Within the family of halide solid electrolytes (SEs), Li₂ZrCl₆ demonstrates high oxidative stability, cost-effectiveness, and mechanical deformability, positioning it as a promising candidate for SEs. However, the application of Li₂ZrCl₆ as a SEs was hindered by its low ionic conductivity at room temperature. Current strategies to enhance the ionic conductivity of Li₂ZrCl₆ primarily are focused on single cation or anion sublattice-engineering, each with distinct advantages and limitations. Here, we propose a novel cation and anion-sublattice-engineering strategy, termed CASE, to increase the amorphous content and thus enhance ionic conductivity. The incorporation of Cu²⁺ and O²⁻ induces distinctive structural modifications within Li₂ZrCl₆. This structure corroborated through analytic data of X-ray absorption spectroscopy, the neutron diffraction, and ab initio molecular dynamics.
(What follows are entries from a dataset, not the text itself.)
Computed values

r²SCAN+rVV10 on rescaled rev-vdW-DF2 geometries run on P in place of one Ni atom 4.0 Å below the Ni/Si-terminated NiSi(111) surface, axes b < a < c (remark: the same calculation in rev-vdW-DF2 missed its lab check on pure metals) finished: E_sub (P from PH₃(g) − 3/2 H₂(g), Ni to FM bulk Ni) = 2.59 eV
r²SCAN+rVV10//rev-vdW-DF2 run on adlayer of CH₃O on the Si-terminated (111) surface of NiSi₂, lateral cell area: 1.15 nm² (remark: not checked against measurements) finished: Ē_f per adsorbate (θ = 0.9 nm⁻², zero of energy: CH₄(g), H₂O(g), H₂(g)) = -0.17 eV, Ē_f per adsorbate (θ = 2.6 nm⁻², zero of energy: CH₄(g), H₂O(g), H₂(g)) = -0.14 eV, Ē_f per adsorbate (θ = 4.3 nm⁻², zero of energy: CH₄(g), H₂O(g), H₂(g)) = -0.07 eV, Ē_f per adsorbate (θ = 6.1 nm⁻², zero of energy: CH₄(g), H₂O(g), H₂(g)) = -0.02 eV, Ē_f per adsorbate (θ = 6.9 nm⁻², zero of energy: CH₄(g), H₂O(g), H₂(g)) = 0.02 eV, Ē_f per adsorbate (θ = 7.8 nm⁻², zero of energy: CH₄(g), H₂O(g), H₂(g)) = 0.04 eV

Compound; Case; Functional; Remark; Difference of the Zr 3d binding energy from that of gaseous ZrF4 (the solid's counted from the Fermi level, and the gas's from the vacuum level) [eV]
MIM structure with a monoclinic ZrO₂(010) dielectric and TiN(001) electrodes; "Zr atom (bonded to 5 O at 1.94 to 2.24 Å; 3.1 Å into the monoclinic ZrO2(010) from the electrode's outer plane) in a stack"; r2SCAN ΔSCF; "atoms' shifts narrowly missed their lab check; one small model of the interface; the stack has a lower, rebuilt form; the stack's own moments are left out; a final state screened by an electron from the metal, up to 1 eV under the poorly screened one; the oxide's binding energies are probably too high"; -9.08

[GGA-PBE] MgHgSe2 (R3m), +1.6% biaxial strain in the (0001) plane: wavenumber of the lowest-lying optical phonon at the Brillouin zone centre (negative if imaginary) = 33.59 cm^-1
[GGA-PBE] Ba2SnZrO6 (P4/mmm) (remark: doubtful): hole effective mass (harmonic mean over directions) = 1.343 mₑ
[GGA-PBEsol] MgMoO4 (Cmcm): E_f = -2.4 eV per atom; vs experiment: MgMoO4 (C2/m): formation enthalpy = -1400.1 kJ/mol (298 K)
[PET-OMat-S (machine-learned potential)] Nb2Ni3Ag (R-3m) (remark: without LO-TO splitting): ω_max(Γ) = 360 cm^-1
[PET-OMAD-S+D3(BJ) (machine-learned potential)] InGaZnO4 (R3m), -1.5% biaxial strain in the (0001) plane: E_strained − E_unstrained = 4.614 meV/atom, mean in-plane normal stress in the tension-positive convention = -4.421 GPa
[MACE-MPA-0 (machine-learned potential)] HfFe (P-6m2): E_f = 0.2 eV per atom
[DFT-LDA] Fe7Ni (No. 187), uniaxial strain ∥ [0001]: -3%: mean density of states in a window of roughly ±0.2 eV centred on EF = 1.189 states/eV per atom, spin polarization P close to the Fermi level = -3.19 %, max. atomic spin moment ms = 1.137 μ_B
[PBE+U] CaMn2V2O7 (No. 36): unit-cell edge length a = 18.07 Å, lattice parameter b = 5.380 Å, c = 5.545 Å
[SevenNet-l3i5 (machine-learned potential)] dyscrasite (Ag3Sb) (No. 25): V/N = 20 Å^3/atom; vs experiment: volume = 18.69 Å³/atom (diffraction)
[GGA-PBEsol] ZnNiCd2F8 (Immm): E_f = -2.0 eV per atom
[PET-OMAD-S (machine-learned potential)] rocksalt ZnTe (No. 225): V/N = 23 Å^3/atom; vs experiment: ZnTe (F-43m): volume = 28.22 Å³/atom (diffraction)
[WC] PdNi9Al2 (P4/mmm), -2% biaxial strain in the (001) plane (remark: doubtful): net magnetization = 0.2 μB per atom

TaMnSi (P-62m); DFT (PBE); bulk modulus 204 GPa
calcium magnesium phosphide Ca₂MgP₂ (No. 62); G0W0 with the Wannier-Mott model (from r2SCAN) (remark: with the Wannier-Mott model standing in for that equation); calculated optical gap by G0W0 and the Bethe-Salpeter equation 2.55 eV
barium platinum telluride BaPtTe (No. 194); r2SCAN meta-GGA; formation energy -1.30 eV per atom
bismuth oxide (Bi₂O₃) (No. 45); r2SCAN+rVV10; density 9.11 g/cm³; energy above competing phases 19 meV/atom; cohesive energy 4.05 eV/atom [experiment: Bi2O3 (P21/c): cohesive energy = 1735.6 kJ/mol, or 3.5977 eV per atom (298 K, standard enthalpy of atomisation); Bi2O3 (monoclinic, P21/c): density = 9.04 g/cm³]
When Na2SiBr6 (Fm-3m) is calculated with optB86b-vdW, the magnetic moment per atom is 0.0 μ_B/atom.
We ran r2SCAN+rVV10 on FFeHO (No. 164) and found that its maximum local moment m_max is 3.63 μ_B, its magnetic polarization J is 1.12 T, its Fermi-level spin polarization magnitude is 100 % and its energetic preference for ferromagnetism over the lowest-lying alternative ordering is 21 meV per magnetic atom.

2H-Ag, (0001) in-plane biaxial strain of +3% by GFN1-xTB (tight binding) (remark: without LO-TO splitting) → maximum zone-center phonon frequency (no LO-TO splitting) 173 cm⁻¹
hexagonal AlN (space group P63/mmc) by DFT-LDA → electron band mass 0.30 mₑ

formula & space group & method & remark & magnetization M [μ_B/atom] & measured \\
\hline
cubic perovskite CsCaBr3 & Pm-3m & r2SCAN+rVV10 & - & 0.0 & - \\
Sr₂NdRuO₆ & Pc & DFT (r2SCAN) & 4f moments left out & 0.0 & - \\
AlVO₄ & P-1 & hybrid DFT (HSE06) & - & 0.0 & - \\
S₂N₂ & P2₁/c & rev-vdW-DF2 & - & 0.0 & - \\
Mg₄Pt₂Ag & R-3m & DFT (r2SCAN) & - & 0.0 & - \\
SrSnS₃ & Pnma & r2SCAN+rVV10 & - & 0.0 & - \\
wolframite-type MgWO₄ & P2/c & r2SCAN+U & - & 0.0 & - \\
γ′-Ni₃Al & Pm-3m & DFT (r2SCAN) & - & 0.2 & saturation moment per atom 0.0563 μB (magnetization measurement) \\
CdVO₃ & Pnma & DFT (r2SCAN) & the magnetic order is undecided & 0.2 & net moment 0.2 μB/atom (roughly, at 2 K, by SQUID magnetometry, on a polycrystal) \\
Mg₄VO₅ & C2/m & hybrid DFT (HSE06) & - & 0.0 & - \\
Sc₃Te₂ & Pnma & DFT (r2SCAN) & - & 0.0 & - \\
PtAu2 & P-3m1 & DFT (r2SCAN) & - & 0.0 & - \\
NiIr₂Se₄ & C2/m & DFT (r2SCAN) & - & 0.0 & - \\
AgAl4 & R-3m & DFT (r2SCAN) & - & 0.0 & - \\
NaInSi₂O₆ pyroxene & - & r2SCAN+rVV10 & - & 0.0 & - \\
LiCrVO₄ & Imma & hybrid DFT (HSE06) & - & 0.0 & - \\
Ba₂PCl & R-3m & DFT (r2SCAN) & - & 0.0 & - \\
SbS₂ & P2₁ & r2SCAN+rVV10 & - & 0.0 & - \\
Ti₅Sb & Cmmm & DFT (r2SCAN) & - & 0.0 & - \\
TiFeNi₆ & P4/mmm & DFT (r2SCAN) & - & 0.7 & - \\
LiCr₃O(PO₄)₃ & P2₁/m & hybrid DFT (HSE06) & - & 0.4 & - \\
Co₂FeSi & Fm-3m & OFR2 & - & 1.4 & saturation moment per atom 1.48 μB (full Heusler) \\
CdGa₄Sb₄Se & Pmn2₁ & r2SCAN+rVV10 & - & 0.0 & - \\
NiGaO₃ & P-1 & r2SCAN+U & - & 0.0 & - \\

Calculated properties

Task: estimate the PET-MAD-S 1.6 (machine-learned potential) result for Cs₂I₄InNa (No. 10).
Answer: energy of formation -1.47 eV/atom

Q: What does DFT-LDA give for AsGaSSe₃ (No. 1) (remark: doubtful: it relaxed to a cell whose proportions differ from the given one's by over 8%)?
A: The energy of formation is -0.20 eV/atom.

Q: What does r2SCAN meta-GGA give for BaFe₂O₆Sr (No. 225)?
A: The energy of formation is -2.25 eV/atom.

Task: estimate the HSE06 hybrid DFT result for HfTi2AlB (P4/mmm).
Answer: energy of formation -0.44 eV/atom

First-principles data

* GeMnSe4 (space group P2/m, #10), two-dimensional crystal, layer count 1: PET-OMat-S (machine-learned potential) (remark: doubtful: it includes the strain energy of another functional's geometry) formation energy per atom -0.3 eV per atom
* Ge2Se10Sn3 (space group C2/m, #12), two-dimensional crystal, layer count 1: HSE12 valence band maximum below the vacuum level 6.5 eV
* Cu2Ga2Se3Te (space group C2), Hg substituting for Ga, 12.5% Hg: r2SCAN+D4 computed width of the largest electronic gap close to EF 0.564 eV, computed E_LUMO − E_HOMO 0.000 eV
* Ni6Pt5 (space group P1, #1), neutral Pt_{Ni} center (site 5 of 6), in the nickel-rich limit, using a cell of 33 atoms: PET-OMat-S (machine-learned potential) energy of formation 0.2 eV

DFT results

BaSc2HfO6 (Pmc2_1, No. 26), point defect V_Sc^0, vs. pure elements, 40 atoms/cell by rMS-RPBEl (remark: doubtful: it includes the strain energy of another functional's geometry) → formation enthalpy 11.50 eV
ScPdZn4 (F-43m, No. 216), point defect V_Sc^0, vs. pure elements, 24 atoms/cell by PET-OMAD-S (machine-learned potential) → formation enthalpy 1.83 eV
ordered Mg0.375Cd0.375Zn0.25Se (P-4, No. 81), point defect V_Se^0 (next to 2 Cd, 1 Mg and 1 Zn), vs. pure elements, 32 atoms/cell by r2SCAN+D4 (remark: doubtful: it includes the strain energy of another functional's geometry) → formation enthalpy 3.22 eV
SrMg2Ag2Sn2 (R-3m, No. 166), point defect Sr_Mg^0, vs. pure elements, 28 atoms/cell by DFT (PBEsol) → formation enthalpy 0.51 eV
PdAg2F5 (P-1, No. 2), point defect V_F^0 (site 3 of 3), vs. pure elements, 32 atoms/cell by mBEEF (remark: doubtful: it includes the strain energy of another functional's geometry) → formation enthalpy 2.37 eV
Ti8Ta2C5 (P-1, No. 2), point defect V_Ti^0 (site 2 of 4), vs. pure elements, 30 atoms/cell by DFT (r2SCAN) → formation enthalpy 4.55 eV
Pb2CdSe3 (P-3m1, No. 164), point defect Pb_Cd^0, vs. pure elements, 24 atoms/cell by r2SCAN+rVV10 (remark: doubtful: it includes the strain energy of another functional's geometry) → formation enthalpy -0.03 eV
Y10Ga3As3 (P-62m), neutral Ga-on-Y antisite (8-fold site), 32-atom cell, from the pure elements by DFT (PBEsol) → formation enthalpy 0.77 eV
First-principles data

Formula & Symmetry & Case & Method & Remark & Highest optical phonon frequency at Γ [cm-1] & measured \\
\hline
Ag$_3$Zn$_3$SnGe & Pm, monoclinic & - & MACE-MPA-0 (machine-learned potential) & without LO-TO splitting & 147 & - \\
hexagonal WSi$_2$ & P6$_2$22, hexagonal & (0001)-plane biaxial strain: -2.4% & DFT (PBE) & without LO-TO splitting & 440 & WSi2 (I4/mmm): highest zone-centre phonon = 450 cm⁻¹ (film, Raman scattering) \\
ZrNbSi$_2$ & Pmmm, orthorhombic & - & PET-OMAD-S (machine-learned potential) & without LO-TO splitting & 398 & - \\
GaBP$_2$ & P3m1, trigonal & uniaxial strain ε = -2% along [0001] & DFT (PBE) & without LO-TO splitting & 720 & - \\
ZrSe$_2$ & - & two-dimensional crystal & LAK & without LO-TO splitting & 257 & - \\
ordered TaSi$_{0.5}$Ge$_{0.5}$ & Pmmm, orthorhombic & - & PET-OMat-S (machine-learned potential) & without LO-TO splitting & 334 & - \\
layered hexagonal ScN & - & uniaxial strain ε = -1% along [0001] & revPBE+D3(BJ)-ATM & without LO-TO splitting & 518 & ScN (Fm-3m): highest zone-centre phonon = 340.7 cm⁻¹ (film, spectroscopic ellipsometry) \\
Ag$_3$Cl$_2$Br & I4/mmm, tetragonal & - & PET-OMAD-S (machine-learned potential) & without LO-TO splitting & 180 & - \\
TaNbP2 & Imm2 & +0.5% uniaxial strain along [100] & MACE-MPA-0 (machine-learned potential) & without LO-TO splitting & 308 & - \\
Co$_3$Au$_3$Sn$_2$ & Pmm2, orthorhombic & - & PET-OMat-S (machine-learned potential) & without LO-TO splitting & 181 & - \\
ordered Ga$_{0.75}$Al$_{0.25}$N & P3m1, trigonal & - & DFT (PBEsol) & without LO-TO splitting & 757 & - \\
FeNi$_6$Al & P4/mmm, tetragonal & - & SevenNet-0 (machine-learned potential) & without LO-TO splitting & 334 & - \\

Simulation summary

tetragonal Al2MgSiZn (space group I4mm, no. 107), uniaxial strain ∥ [110]: +3%, transverse dimensions constant; vdW-DF2; density of states within about 0.2 eV of the Fermi level 0.324 states/eV per atom
trigonal SeTe5Ti2Zr (space group P3m1, no. 156); r2SCAN+rVV10; density of states within about 0.2 eV of the Fermi level 0.387 states/eV per atom
trigonal Ag3Co2Ni (space group P3m1, no. 156), (0001)-plane biaxial strain: +2%; PBEsol; density of states within about 0.2 eV of the Fermi level 1.048 states/eV per atom; spin polarisation near the Fermi level -69.45 %; largest spin moment on one atom 1.798 μB; mean in-plane stress, positive in tension 5.514 GPa
monoclinic GeIn2Se4Sn (space group P2/m, no. 10); PBEsol; density of states within about 0.2 eV of the Fermi level 0.443 states/eV per atom
tetragonal AlCu4Y5 (space group P4/mmm, no. 123), at the lattice parameters of Sc5Cu4Al; OFR2; density of states within about 0.2 eV of the Fermi level 0.489 states/eV per atom
trigonal Mo4Ta2W3 (space group P-3m1, no. 164); PBEsol+SOC; density of states within about 0.2 eV of the Fermi level 0.438 states/eV per atom
orthorhombic BaSiZn2 (space group Pmmn, no. 59); r2SCAN; density of states within about 0.2 eV of the Fermi level 0.368 states/eV per atom; shear modulus (Hill average) 31.58 GPa; Young's modulus (Hill average) 78.39 GPa; energy relative to the R3m structure 3.06 meV/atom; Poisson's ratio (Hill average) 0.241; longitudinal speed of sound in a polycrystal 4.099 km/s
tetragonal Hf4MgN5 (space group I4/m, no. 87); WC; density of states within about 0.2 eV of the Fermi level 0.204 states/eV per atom
tetragonal Pt4S (space group P-421c, no. 114), under 2.5 GPa; rMS-RPBEl; density of states within about 0.2 eV of the Fermi level 0.485 states/eV per atom
tetragonal CaNiSn (space group P4/nmm, no. 129), uniaxial strain ∥ [001]: +2%, transverse dimensions constant; HLE17; density of states within about 0.2 eV of the Fermi level 0.736 states/eV per atom
rhombohedral AlCu3Ni3Rh (space group R3m, no. 160); mBEEF; density of states within about 0.2 eV of the Fermi level 0.730 states/eV per atom
tetragonal WZn2Zr5 (space group I4/mmm, no. 139), under biaxial strain of -3% in the (110) plane, other dimensions fixed; r2SCAN; density of states within about 0.2 eV of the Fermi level 0.967 states/eV per atom; energy relative to the unstrained cell 25.37 meV/atom; mean in-plane stress, positive in tension -7.557 GPa
monoclinic Ba2CuPt (space group P21/m, no. 11); OFR2; density of states within about 0.2 eV of the Fermi level 0.615 states/eV per atom
TaAg2Al5 (space group I4/mmm); r2SCAN; density of states within about 0.2 eV of the Fermi level 0.301 states/eV per atom; shear modulus (Hill average) 58.14 GPa; Young's modulus (Hill average) 146.9 GPa; elastic constant C11 189.4 GPa; elastic constant C12 99.01 GPa; elastic constant C13 67.67 GPa
hexagonal AlAu2Zr (space group P63/mmc, no. 194), (0001)-plane biaxial strain: -1.6%; LDA; density of states within about 0.2 eV of the Fermi level 0.542 states/eV per atom; energy relative to the unstrained cell 8.121 meV/atom; mean in-plane stress, positive in tension -4.589 GPa
rhombohedral Al2C3V5 (space group R-3m, no. 166), sheared by +4.5% between the [1-100] and [11-20] axes; r2SCAN+D3(BJ)-ATM; density of states within about 0.2 eV of the Fermi level 0.497 states/eV per atom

Consequently, the amorphous Li_2.1Zr_0.95Cu_0.05Cl_4.4O_0.8 achieves an enhanced ionic conductivity of 2.05 mS cm⁻¹ at 25 °C. Furthermore, all-solid-state lithium batteries utilizing the amorphous Li_2.1Zr_0.95Cu_0.05Cl_4.4O_0.8 as an electrolyte and LiNi_0.83Co_0.11Mn_0.06O₂ as a cathode exhibit a superior long-term cycling stability retaining 90.3% of capacity after 1000 cycles at 2 C under room temperature, which are much higher than those of Zr-based halide electrolytes in publications. Such a result might stimulate the development of more amorphous structures with high ionic conductivity in the CASE strategy.